`np.sum` lost precision for large array

np.sum uses a numerically stable pairwise summation algorithm (https://github.com/numpy/numpy/pull/3685)

Tensorflow’s CPU implementation should also now do the same thing (exact commit is somewhere in Eigen, ask Rasmus). As does the GPU implementation.

I think the issue here is that XLA does not do this. So basically, the problem has been fixed everywhere except XLA and probably XLA should implement numerically stable summation algorithms as well…

@jlebar of the XLA team made this acute observation:

Huh, this is counterintuitive to me, but I also suspect it’s WAI.

It’s counterintuitive because I’d have expected precision loss can’t occur when the relative difference between the smallest summand (0.1) and the total sum (1e5) is less than 2^24 (number of mantissa bits in f32). In this case, log2(1e5/0.1) = 20 < 24, so…there should be no precision loss?

But the above analysis assumes that the summand and total sum are precisely-representable as floating-point numbers. My guess is that this behavior you’re seeing is related to the fact that 0.1 can’t be precisely expressed in float. If you change it to 0.125 or 0.0625, do you get a precise answer?

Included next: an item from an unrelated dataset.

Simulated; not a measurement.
{"formula": "FrRb2Au3Sb2", "space_group": "R-3m", "property": "refractive index and optical absorption", "method": {"name": "r²SCAN+rVV10 by independent particles, moved to HSE06's gap, without excitons, local fields, phonons or spin–orbit coupling", "program": "dft", "known_error": "In our tests on 54 crystals with direct gaps over 1.2 eV, it missed the refractive index measured below the gap by 3% on average, while Abbe numbers were about a quarter too high, and absorption near the edge was often only half the measured."}, "notes": ["If p, d or f levels of Au and Sb form a band edge, spin–orbit coupling mixes them, which can brighten a weak or forbidden transition, though not one that parity forbids, and can shrink the spread between polarisations.", "The onsets share the error of HSE06's gap. In our tests on 150 semiconductors to which it gave 1 to 4 eV, HSE06 missed the measured gap by 0.3 eV on average, and was up to about 1 eV too narrow in ionic ones.", "Coordinates of k are in the reciprocal axes of the conventional cell.", "The remaining notes are on the crystal's structure and ground state.", "Nearly all the compounds of Fr from which the hull is built are copies of like elements' compounds, so a missing competing phase is likelier than usual.", "The gap in r²SCAN+rVV10 is typically 20 to 30% too narrow, by our tests."], "caution": "Some of these results are doubtful; see the notes after them.", "structure": {"cell": {"a": 6.511, "c": 21.9}, "sites": [["Fr", "3a", 0, 0, 0], ["Rb", "6c", 0, 0, 0.4197], ["Au", "9d", 0.5, 0, 0.5], ["Sb", "6c", 0, 0, 0.2527]], "relaxed_in": "r²SCAN+rVV10", "starting_structure": "a guess, made by putting other elements into another crystal's structure, with its cell estimated from like compounds, by learned potentials and a fit to DFT's volumes"}, "values": {"refractive_index_at_long_wavelengths": 2.95, "electronic_permittivity": 8.68, "refractive_index_at_589_nm": 4.03, "refractive_index_at_589_nm_by_polarisation": {"across c": 4.02, "along c": 4.05}, "birefringence_at_long_wavelengths": 0.03, "birefringence_at_589_nm": 0.028, "abbe_number": null, "onset_of_direct_absorption_at_1_per_μm_eV": 1.74, "onset_above_band_gap_eV": 0.27, "onset_of_direct_absorption_at_10_per_μm_eV": 2.23, "direct_absorption_at_589_nm_per_μm": 4.2, "efficiency_of_an_ideal_solar_cell_0.5_μm_thick_by_direct_absorption_percent": 23.3}, "ground_state": {"method": "r²SCAN+rVV10", "program": "dft", "energy_above_hull_meV_per_atom": 0, "magnetic_order": "none"}, "notes_on_the_results": {"notes": ["Every transition is moved up by 0.26 eV, which makes the least direct gap 1.59 eV, as in HSE06. The band gap in HSE06 is 1.47 eV, and without phonons nothing is absorbed between the two.", "The transition across r²SCAN+rVV10's least direct gap, at the zone-boundary point k = (0, 0.5, 1), is weak: its Kane energy 2|p|²/m is 0.67 eV, as a mean over polarisations (0.75 across c and 0.51 along c). The first transition at that point whose mean Kane energy is 1 eV or more lies 0.75 eV higher.", "Some polarisation reaches 1 per μm at 1.70 eV, and at 1.81 eV all of them do, a spread of 0.11 eV. By axis, it is first reached at 1.70 eV across c and 1.81 eV along c.", "Up to 9 eV, the mean ε₂, smoothed by 0.1 eV, has a peak of 14 at 3.3 eV.", "Light of 589 nm lies above the direct gap, so the index there is the real part of a complex one, which we haven't tested and which can change fast with the wavelength. The mean index rises by 0.2472 from 656 to 486 nm, for an Abbe number of 12.3, which doesn't count, since the crystal absorbs at or near those wavelengths.", "Sunlight (AM1.5G) offers 30.0 mA/cm² above the band gap of 1.47 eV, of which a film 500 nm thick on a mirror, with no reflection at its front, absorbs 21.7 by direct transitions. With only the radiative loss of a perfect absorber with that gap, a film's efficiency would be 23.3%.", "Spin–orbit coupling, which is left out, narrows the band gap by 0.06 eV, but hardly changes the least direct one."]}, "run_times": {"this_property": ["HSE06 single point (8 atoms, 4×4×4 k-mesh): 11 s on 16 vCPUs (AMD EPYC).", "r²SCAN+rVV10 single point with independent-particle optics, 2 runs (8 atoms, 108 k-points): 50 s (1 k-point for the optics, 14 empty bands) and 16 min (47 empty bands, k·p interpolation between the k-points) on 4 vCPUs (Intel Xeon).", "Together these used 71 vCPU-minutes."]}}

And indeed, as he predicts:

In [1]: import jax.numpy as np

In [2]: print np.sum(np.ones(int(1e6)) * 0.125)
jax/lib/xla_bridge.py:144: UserWarning: No GPU/TPU found, falling back to CPU.
  warnings.warn('No GPU/TPU found, falling back to CPU.')
125000.0

The fact that enabling fast math makes the precision go up seems like just coincidence, since fast math can do a lot of things.

I think this might be working as intended, but if you have a problem around this example, maybe we should figure out a workaround. What do you think?